Wollongong City Council has been accused of having a ‘‘conflict of interest’’ in its objection to Delfin Lend Lease’s planned Calderwood development.
Lawyers representing Lend Lease yesterday raised questions in the Land and Environment Court over the council’s ownership of prime residential land at rival land release site West Dapto at the same time it was objecting to Lend Lease’s plans to start stage one work at Calderwood.
Lend Lease began court action after its stage one application, which sought permission for 231 lots and 120 medium-density dwellings, was refused by the Planning Assessment Commission last year.
During cross-examination of Wollongong council strategic planner Daniel Hodge, Lend Lease's barrister Peter Tomasetti, SC, said should subdivision rights at Calderwood be granted, the development would be in direct market competition with land at West Dapto, which included a portion owned by the council.
"Do you agree there's a potential conflict of interest [from Wollongong council]," Mr Tomasetti asked Mr Hodge.
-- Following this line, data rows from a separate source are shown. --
First-principles data

An isolated sheet of AlPSiS was studied in vdW-DF-cx, where its calculated widest gap near the Fermi level equals 1.945 eV and its calculated gap between filled and empty levels equals 1.945 eV.

Within HSEsol, a Se substitutional on Sn (Se_Sn) in Sn2TiO4 (space group No. 135) (1 out of 8) is found to have a calculated widest gap near the Fermi level of 1.668 eV and a calculated gap between filled and empty levels of 1.668 eV. In the lab, Sn2TiO4 (P42/mbc) shows an optical gap of 1.5 eV (roughly, the onset of the photovoltage, at an unstated temperature, by surface photovoltage spectroscopy, on a powder).

Al2TaNbO8 (space group No. 8) was studied in GW (G0W0@r²SCAN), where its calculated widest gap near the Fermi level equals 5.977 eV and its calculated gap between filled and empty levels equals 5.977 eV.

Within HSE06, Rb5SrK2Zn4Ge4 (space group No. 1) (intermediate pair) (remark: doubtful) is found to have a calculated widest gap near the Fermi level of 0.458 eV.

SrHF (space group No. 129) was studied in r2SCAN, where its calculated widest gap near the Fermi level equals 3.264 eV and its calculated gap between filled and empty levels equals 3.264 eV.

An Au substitutional on vanadium (Au_V) in Mg3V2O8 (space group No. 64) (1 out of 4) was studied in HISS (remark: doubtful: the moment doesn't fit the electron count, so bands are partly filled on this k-mesh), where its calculated widest gap near the Fermi level equals 1.723 eV, its calculated gap between filled and empty levels equals 0.000 eV, its net spin moment of the cell equals 1 μB and its largest spin moment on one atom equals 0.407 μB. In the lab, undoped Mg3V2O8 (Cmce) shows an optical gap of 3.85 eV (fundamental absorption boundary, optical absorption).

red lead (Pb3O4) was studied in DD-r²SCANH, where its calculated widest gap near the Fermi level equals 2.692 eV and its calculated gap between filled and empty levels equals 2.692 eV. When it is measured, the band gap is 2.25 eV (red lead).

Within SCAN+rVV10, a neutral missing O atom (v_O) (3-fold site) in Ba2BiNbO6 (space group No. 146) (supercell of 30 atoms) is found to have a calculated widest gap near the Fermi level of 1.863 eV and a calculated gap between filled and empty levels of 1.863 eV. Experimentally, Ba2BiNbO6 (double perovskite, R-3) has a band gap of 2.8 eV (film, 300 K, UV-vis-NIR absorption).

Within DD-r²SCANH, a neutral H interstitial in AgBiW2O8 (space group C2/m) (24-atom cell) (remark: doubtful) is found to have a calculated widest gap near the Fermi level of 2.345 eV.

Within HSE06, a Re substitutional on Cu (Re_Cu) (site 1 of 2) in kesterite Cu2ZnSnSe4 (1 out of 10) is found to have a calculated widest gap near the Fermi level of 0.464 eV and a calculated gap between filled and empty levels of 0.000 eV. As measured, undoped Cu2ZnSnSe4 (I-4) has a band gap of 1.0 eV.

Within GW (G0W0@r²SCAN), a Cl substitutional on S (Cl_S) in WMoSSe3 (space group No. 25) (1 out of 8) is found to have a calculated widest gap near the Fermi level of 0.591 eV.

Within DD-r²SCANH, SrY2O4 (space group No. 141) is found to have a calculated widest gap near the Fermi level of 6.612 eV and a calculated gap between filled and empty levels of 6.612 eV. Measurements on SrY2O4 (Pnma) find a band gap of 6.1 eV (vacuum-ultraviolet reflectance).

Mr Hodge agreed there could be some conflict but said whether the council owned land at West Dapto or not did not change the nature of its main objection to the proposal, which for the court proceedings centred on discrepancies over how much money Lend Lease should contribute to local infrastructure.
The court heard while Lend Lease and the NSW government had already agreed on Lend Lease's responsibilities towards funding state infrastructure, the developer was in dispute with both Wollongong and Shellharbour councils over the amount it should pay locally.
Wollongong council has stipulated Lend Lease should be required to pay about a third of the estimated $34 million to upgrade Marshall Mount Road to a four-lane roadway (two dedicated traffic lanes and a breakdown/parking lane that could become a traffic lane during peak times).
The council also wants Lend Lease to contribute to improving Yallah Road, claiming traffic modelling shows a significant number of people living at Calderwood would use both roads when travelling to or from the estate.
However, Mr Tomasetti disputed the council's vehicle estimations and relied instead on Lend Lease's own traffic modelling to argue Marshall Mount Road only needed to be two lanes wide and the monetary contribution expected from Lend Lease was too high.
He also said his client should not have to pay anything towards the Yallah Road upgrade as Calderwood residents would not be using it.
"There's no need for this proponent [Lend Lease] to contribute towards upgrading Yallah Road," he said.
"Residents of Calderwood simply won't use it. Our modelling demonstrates the quickest route [to the F6 freeway] doesn't take in travel route along Yallah Road."
But Commissioner Tim Moore was not convinced by the argument and asked both parties to consider calling in traffic experts to support their opposing views.
The hearing is expected to conclude today.